Controversial murals at George Washington High School in San Francisco have sparked debate over the nature of our history and how to talk about it. Michael Whitcomb has this Perspective.
The San Francisco School Board is deciding whether to remove and destroy large murals located at George Washington High School. They were painted during the 1930s by Victor Arnautoff, a major WPA artist. While the murals depict highlights of Washington’s career, they also show slaves at Mount Vernon and dead Native Americans, the victims of westward expansion. These images can be offensive and disturbing for some. But in this case, removing the murals would be misguided and counter-productive. There is a better way to handle this.
But first, what is the point of these murals? Rather than regurgitate the traditional heroic images of our founders, Arnautoff took on the issues of slavery and genocide. He wanted to offer a more balanced history.

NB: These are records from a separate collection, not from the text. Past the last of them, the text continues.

Calculated properties

Q: What does transition-state theory on optB88-vdW//r2SCAN+rVV10 give for the reaction O-[C5H13O2Si]* + Hf(MeCp)2Me(OMe) → O-Hf(MeCp)2(OMe)* + [C5H13O2Si]Me (Hf(MeCp)2Me(OMe) = methoxo(methyl)bis(methylcyclopentadienyl)hafnium) at a full inhibitor layer of trimethoxy(propyl)silane (bound by Si(nPr)(OMe)3 + H* → SiC5H13O2* + CH4O; 2.8 per nm²) on amorphous SiO₂ film surface with an areal OH density of 4.1/nm² (1.45 nm² supercell, gas pressure 10 Pa) (remark: not checked against measurements; from a constrained structure, not a true saddle; one patch of a glass that a learned potential made; the final products' energy is unknown; the slab has a lower form; with estimated vibrations)?
A: The log10 of the net rate per site in s⁻¹, ignoring competing reactions (150 °C) is -39.2, the log10 of the net rate per site in s⁻¹, ignoring competing reactions (250 °C) is -32.4 and the log10 of the net rate per site in s⁻¹, ignoring competing reactions (350 °C) is -27.8.

Task: estimate the transition-state theory on optB88-vdW//r2SCAN+rVV10 result for the reaction [C2H3O2]* + Mo(cht)(CO)3 → [C2H3O2]Mo(cht)(CO)2* + CO (Mo(cht)(CO)3 = tricarbonyl(cycloheptatriene)molybdenum) at a full inhibitor layer of acetic acid (bound by AcOH → C2H3O2* + ½ H2; 5.6 per nm²), less one molecule per cell, on bare TiN(100) (1.78 nm² cell, gas at 10 Pa) (remark: not checked against measurements; a spectator ligand has slipped on or left its metal; an unconfirmed saddle; with estimated vibrations).
Answer: log10 of the net rate per site in s⁻¹, ignoring competing reactions (150 °C) -18.3, log10 of the net rate per site in s⁻¹, ignoring competing reactions (250 °C) -15.4 and log10 of the net rate per site in s⁻¹, ignoring competing reactions (350 °C) -13.4

Q: What does transition-state theory on rev-vdW-DF2//r2SCAN+rVV10 give for the reaction [C2H3O2]* + MoCp2H2 → H* + [C2H3O2]MoH(C5H5)2* (MoCp2H2 = bis(cyclopentadienyl)dihydridomolybdenum) at a full inhibitor layer of acetic acid (bound by AcOH → C2H3O2* + ½ H2; 7.4 per nm²) on bare W(110) (1.48 nm² cell, gas at 10 Pa) (remark: not checked against measurements; from a constrained structure, not a true saddle; the final products' energy is unknown; with estimated vibrations)?
A: The log10 of the net rate per site in s⁻¹, ignoring competing reactions (150 °C) is -105.1, the log10 of the net rate per site in s⁻¹, ignoring competing reactions (250 °C) is -85.2 and the log10 of the net rate per site in s⁻¹, ignoring competing reactions (350 °C) is -71.6.

Q: What does transition-state theory on r2SCAN+rVV10 give for the reaction N-H* + AlCl3 → N-AlCl2* + HCl on non-crystalline Si₃N₄ with 4.3 surface NH₂ and 4.3 surface NH per square nanometer (1.16 nm² supercell, gas pressure 10 Pa) (remark: this method missed its lab check on sticking probabilities; its edge-sharing tetrahedra may be unusually reactive; one patch of a glass that a learned potential made; the adsorbed by-product has given its proton to another atom; the slab has a lower form)?
A: The log10 of the net rate per site in s⁻¹, ignoring competing reactions (150 °C) is -1.7, the log10 of the net rate per site in s⁻¹, ignoring competing reactions (250 °C) is 1.3, the log10 of the net rate per site in s⁻¹, ignoring competing reactions (350 °C) is 3.2 and the log10 of the net rate per site in s⁻¹, ignoring competing reactions (450 °C) is 4.0.

Task: estimate the transition-state theory on r2SCAN+rVV10 result for the reaction Ru(EtCp)2 → C14H17Ru* + H* (by C-H scission; Ru(EtCp)2 = bis(ethylcyclopentadienyl)ruthenium) at a full inhibitor layer of 1-hexyne (bound by BuCCH → C6H9* + ½ H2; 6.3 per nm²) on bare ruthenium(0001) (1.57 nm² supercell, gas pressure 10 Pa) (remark: not checked against measurements; a surface atom is drawn up, over an unknown barrier; from a constrained structure, not a true saddle; the final products' energy is unknown; with estimated vibrations).
Answer: log10 of the net rate per site in s⁻¹, ignoring competing reactions (150 °C) -58.4, log10 of the net rate per site in s⁻¹, ignoring competing reactions (250 °C) -47.5 and log10 of the net rate per site in s⁻¹, ignoring competing reactions (350 °C) -40.1

Q: What does transition-state theory on optB88-vdW//r2SCAN+rVV10 give for the reaction WF6 → WF5* + F* at a full inhibitor layer of bis(dimethylamino)dimethylsilane (bound by SiMe2(NMe2)2 + H* → SiC4H12N* + C2H7N; 1.8 per nm²) on amorphous Al₂O₃ film surface with an areal OH density of 7.2/nm² (1.11 nm² supercell, gas pressure 10 Pa) (remark: not checked against measurements; a product has no bond to the surface, and might desorb; a surface atom is drawn up, over an unknown barrier; from a constrained structure, not a true saddle; one patch of a glass that a learned potential made; other bonds change too; the slab has a lower form; the top may be a constrained point on the way into the layer; with estimated vibrations)?
A: The log10 of the net rate per site in s⁻¹, ignoring competing reactions (250 °C) is 0.9, the log10 of the net rate per site in s⁻¹, ignoring competing reactions (400 °C) is 0.7 and the log10 of the net rate per site in s⁻¹, ignoring competing reactions (550 °C) is -0.1.

Task: estimate the transition-state theory on optB88-vdW//r2SCAN+rVV10 result for the reaction AlMe2(OiPr) → C5H12AlO* + H* (by C-H scission; AlMe2(OiPr) = isopropoxodimethylaluminium) on bare molybdenum(110) (1.12 nm² supercell, gas pressure 10 Pa) (remark: r2SCAN+rVV10 missed its lab check on sticking probabilities; a lower path may exist; other bonds change too; with estimated vibrations).
Answer: log10 of the net rate per site in s⁻¹, ignoring competing reactions (150 °C) 4.4, log10 of the net rate per site in s⁻¹, ignoring competing reactions (250 °C) 4.3, log10 of the net rate per site in s⁻¹, ignoring competing reactions (350 °C) 4.3 and log10 of the net rate per site in s⁻¹, ignoring competing reactions (450 °C) 4.3

Task: estimate the transition-state theory on rev-vdW-DF2//r2SCAN+rVV10 result for the reaction O-H* + Ru(tmm)(CO)3 → O-Ru(CO)3(tmm·H)* (Ru(tmm)(CO)3 = tricarbonyl(trimethylenemethane)ruthenium) at a full inhibitor layer of 3-hexyne (bound by hexyne + H* → C6H11*; 2.5 per nm²), less one molecule per cell, on amorphous HfO₂ film surface with an areal OH density of 6.7/nm² (1.19 nm² supercell, gas pressure 10 Pa) (remark: not checked against measurements; from a constrained structure, not a true saddle; one patch of a glass that a learned potential made; the product can fall back, so it assumes a further step that takes 1 s; the true top may be higher; with estimated vibrations).
Answer: log10 of the net rate per site in s⁻¹, ignoring competing reactions (150 °C) -15.1, log10 of the net rate per site in s⁻¹, ignoring competing reactions (250 °C) -15.0 and log10 of the net rate per site in s⁻¹, ignoring competing reactions (350 °C) -14.9

Q: What does transition-state theory on rev-vdW-DF2//r2SCAN+rVV10 give for the reaction O-H* + MoCl5 → O-MoCl4* + HCl at a full inhibitor layer of trimethoxy(propyl)silane (bound by Si(nPr)(OMe)3 + H* → SiC5H13O2* + CH4O; 2.3 per nm²) on hydroxylated monoclinic ZrO2(-111), with 4.5 bridging OH per nm² (1.33 nm² cell, gas at 10 Pa) (remark: not checked against measurements; a higher saddle may lie on the way; a product has no bond to the surface, and might desorb; a surface atom is drawn up, over an unknown barrier; from a constrained structure, not a true saddle; other bonds change too; with estimated vibrations)?
A: The log10 of the net rate per site in s⁻¹, ignoring competing reactions (250 °C) is -25.6, the log10 of the net rate per site in s⁻¹, ignoring competing reactions (400 °C) is -20.0 and the log10 of the net rate per site in s⁻¹, ignoring competing reactions (550 °C) is -16.4.

Q: What does transition-state theory on optB88-vdW//r2SCAN+rVV10 give for the reaction HfCl4 → HfCl3* + Cl* at a full inhibitor layer of hexafluoroacetylacetone (enol) (bound by Hhfac → C5HO2F6* + ½ H2; 2.7 per nm²) on bare Cu(111) (1.48 nm² cell, gas at 10 Pa) (remark: not checked against measurements; from a constrained structure, not a true saddle; the inhibitors move aside, over an unknown barrier; the product can fall back, so it assumes a further step that takes 1 s; the top may be a constrained point on the way into the layer; with estimated vibrations)?
A: The log10 of the net rate per site in s⁻¹, ignoring competing reactions (150 °C) is -6.1, the log10 of the net rate per site in s⁻¹, ignoring competing reactions (250 °C) is -4.7 and the log10 of the net rate per site in s⁻¹, ignoring competing reactions (350 °C) is -3.7.

Q: What does transition-state theory on r2SCAN+rVV10 give for the reaction O-H* + HfCpCl3 → O-HfCl3* + CpH (HfCpCl3 = trichloro(cyclopentadienyl)hafnium) on amorphous MoO₃ with an OH density of 4.1 nm⁻², as a model of native Mo oxide (1.46 nm² supercell, gas pressure 10 Pa) (remark: this method missed its lab check on sticking probabilities; one patch of a glass that a learned potential made; with estimated vibrations)?
A: The log10 of the net rate per site in s⁻¹, ignoring competing reactions (150 °C) is -6.3, the log10 of the net rate per site in s⁻¹, ignoring competing reactions (250 °C) is -5.5, the log10 of the net rate per site in s⁻¹, ignoring competing reactions (350 °C) is -4.9 and the log10 of the net rate per site in s⁻¹, ignoring competing reactions (450 °C) is -4.5.

Q: What does transition-state theory on rev-vdW-DF2//r2SCAN+rVV10 give for the reaction EtOH → OEt* + H* (by O-H scission; EtOH = ethanol) on amorphous TiO2 with 4.1 OH per nm² (1.46 nm² cell, gas at 10 Pa) (remark: this method missed its lab check on sticking probabilities; one patch of a glass that a learned potential made; the product can fall back, so it assumes a further step that takes 1 s; the saddle may be that of another motion; with estimated vibrations)?
A: The log10 of the net rate per site in s⁻¹, ignoring competing reactions (150 °C) is -5.7, the log10 of the net rate per site in s⁻¹, ignoring competing reactions (250 °C) is -7.0, the log10 of the net rate per site in s⁻¹, ignoring competing reactions (350 °C) is -7.9 and the log10 of the net rate per site in s⁻¹, ignoring competing reactions (450 °C) is -8.6.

Second, nobody wants to offend members of the community with disturbing images. But sheltering students from the difficult aspects of our history does them a disservice. Instead, we need to prepare them for a world where controversy exists. They need to develop reasoned positions on complex issues, and then be able to defend those positions in the marketplace of ideas.
Finally, Arnautoff represents an important fixture in art and cultural history. Just see Robert Cherny’s book on his amazing life and work. Destroying these murals would represent a painful and unjustified loss to our city.